This talk is concerned with fundamental aspects of formation of pattern of crystals in undersaturation. The formation of patterns in crystal growth is a free-boundary problem in which the interface that separates the crystal from an associated solution or vapor phase moves under the influence of non-equilibrium conditions. The formation of patterns in crystal dissolution/evaporation is also a free-boundary problem. The topics of dissolution/evaporation pattern of crystals, however, have been neglected in comparison with the study of growth morphology of crystals except a few studies [1].
The growth patterns depend markedly on conditions in the solution/vapor phase, such as temperature and concentration, which influence the growth speed of each element of the interface. The growth speed of the interface also depends on the local geometry of the interface, specifically on the interface curvature and the orientation of the interface relative to the crystal axes. Although the dissolution/evaporation forms diminish with time, the patterns could also depend on conditions in the solution/vapor phase under the small deviation from equilibrium conditions.
The local motions of interface can, in principle, be determined by solving the transport equations that take into account the following elementary processes:
a diffusion process for the transport of latent heat liberated or absorbed at the interface,
2) a process for diffusing molecules through the solution/vapor phase toward or from the interface, and
3) an interface kinetic process for incorporating/decorporation molecules into/from a crystalline phase at the interface[2].
We consider the asymmetry of normal speed at interface relative to the equilibrium point from supersaturation to undersaturation. We shall term the positive normal speed the growth rate of crystallization and the negative normal speed the dissolution/evaporation rate. Both local normal speed V of the interface can be proportional to the deviation from local equilibrium conditions \Delta, which depend on interface curvature:
V= \beta \Delta,
where \beta is a kinetic coefficient that can depend on interface orientation and the degree of supersaturation or undersaturation at the interface. In general, V includes the Boltzmann factor \exp(-E/kT), where E is an activation energy, k is the Boltzmann constant and T is temperature. Since the factor \exp(-E/kT) causes enhancement of the dissolution/evaporation rate for T > the equilibrium temperature Te but reduction of the growth rate for T < Te, the behavior of V relative to Te is asymmetric. On the other hand if V is controlled by the undersaturation and the factor \exp(-E/kT) does not work, the dissolution rate can approach a limiting value. This is because the degree of undersaturation has a minimum limit, e.g., pure solvent without solute.

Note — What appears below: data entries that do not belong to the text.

Estimates from a network trained on simulations for materials that may not exist:

PtGa4Al (P-6m2), (21-31) surface
functional: ML-r²SCAN
E_surf: 0.82 J m-2

amorphous Si15S70Se15
functional: ML-HSE
remark: a learned potential made the glass
predicted Eg excluding tail states: 3.12 eV

InP/AlAs0.4375Sb0.5625 on In0.75Al0.25As(001)
functional: ML-HSE06 with spin–orbit coupling
remark: this method failed a lab check
barrier height for holes going from the first layer to the second layer: -0.37 eV

trigonal Hf2Sb4Te3As5 (P-3m1, no. 164)
functional: ML-r2SCAN+rVV10
shear modulus of elasticity: 22.3 GPa

W2C(101) (ζ-Fe2N structure)–In(101) interface
functional: ML-r2SCAN+rVV10
remark: this method failed a lab check
separation work: 2.46 J m-2

monoclinic LiCa2PuS6 (C2/m, no. 12)
functional: ML-r²SCAN
electron effective mass m*: 8.9 m₀

amorphous Ge27Ga16In6Se51
functional: ML-HSE
remark: a learned potential made the glass
predicted Eg excluding tail states: 1.99 eV

orthorhombic Fe5Co6Si (Immm, no. 71)
functional: ML-r²SCAN
free-carrier plasma frequency: 5.50 eV

body-centered cubic molybdenum, Ga in dilute solid solution
functional: ML-r²SCAN
impurity solution energy relative to its pure element: -0.22 eV

trigonal Ti2Nb3ZnCN (P-31m, no. 162)
functional: ML-r²SCAN
predicted band gap Eg: 0.00 eV

amorphous Si79B10Ca8Zr3 oxynitride with 45% N
functional: ML-r2SCAN+rVV10
remark: a learned potential made the glass
density ρ: 2.73 g/cm³

trigonal NaBeCrF6 (P-31c, no. 163)
functional: ML-r2SCAN+U
predicted band gap Eg: 4.18 eV

monoclinic In8Sn3GeSe4 (Pm, no. 6)
functional: ML-QSGW
predicted band gap Eg: 0.51 eV

tetragonal BaLa2ZnO5 (I4/mcm, no. 140), substitutional Li on the Zn site (Li_{Zn}), defect formation energy minimized over growth conditions
functional: ML-r2SCAN with HSE06 band edges
remark: further charges may be stable
formation energy with the Fermi level at midgap: -0.84 eV

bcc tantalum metal, Mo in dilute solid solution
functional: ML-r²SCAN
impurity solution energy relative to its pure element: -0.34 eV

cubic Li4As2RhAu (F-43m, no. 216), (110) facet
functional: ML-r²SCAN
work function Φ: 3.67 eV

In this talk, we show the patterns during growth or dissolution/evaporation of a two-dimensional crystal under conditions such that the transport of heat and/or solute is so rapid that growth is controlled by interfacial processes. Furthermore, we discuss the formation of both patterns in the point of view of the asymmetry of normal speed at interface relative to the equilibrium point.

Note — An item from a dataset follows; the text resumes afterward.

Ca₂H₃Br (space group P-3m1) was studied in ML-r²SCAN, where its θD (from mean phonon frequency) equals 981 K.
# Properties predicted by machine learning for possibly hypothetical materials

formula & symmetry & functional & ν of the strongest IR band [cm⁻¹] \\
\hline
monoclinic ZnPd2W3O12 & P2/m, monoclinic & ML-r2SCAN & 643 \\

[1] R. Lacmann, W. Franke and R. Heimann, J. Crystal Growth, 26(1974)107—116; R. Lacmann, R. Heimann and W. Franke, T, J. Crystal Growth, 26(1974)117—121; W. Franke, R. Heimann and R. Lacmann, J. Crystal Growth, 26(1974)145—150.
[2] J. P. Hirth and G. M. Pound, J. Chem. Phys., 26(1957)1216—1224; J. P. Hirth and G. M. Pound, Acta Metallurgica, 5(1957)649—653; J. P. Hirth and G. M. Pound, J. Phys. Chem., 64(1960)619—626; J. P. Hirth and G. M. Pound, Condensation and evaporation, Nucleation and Growth kinetics, Progress in Material Science 11, Editor B. Chalmers, Pergamon Press 1963.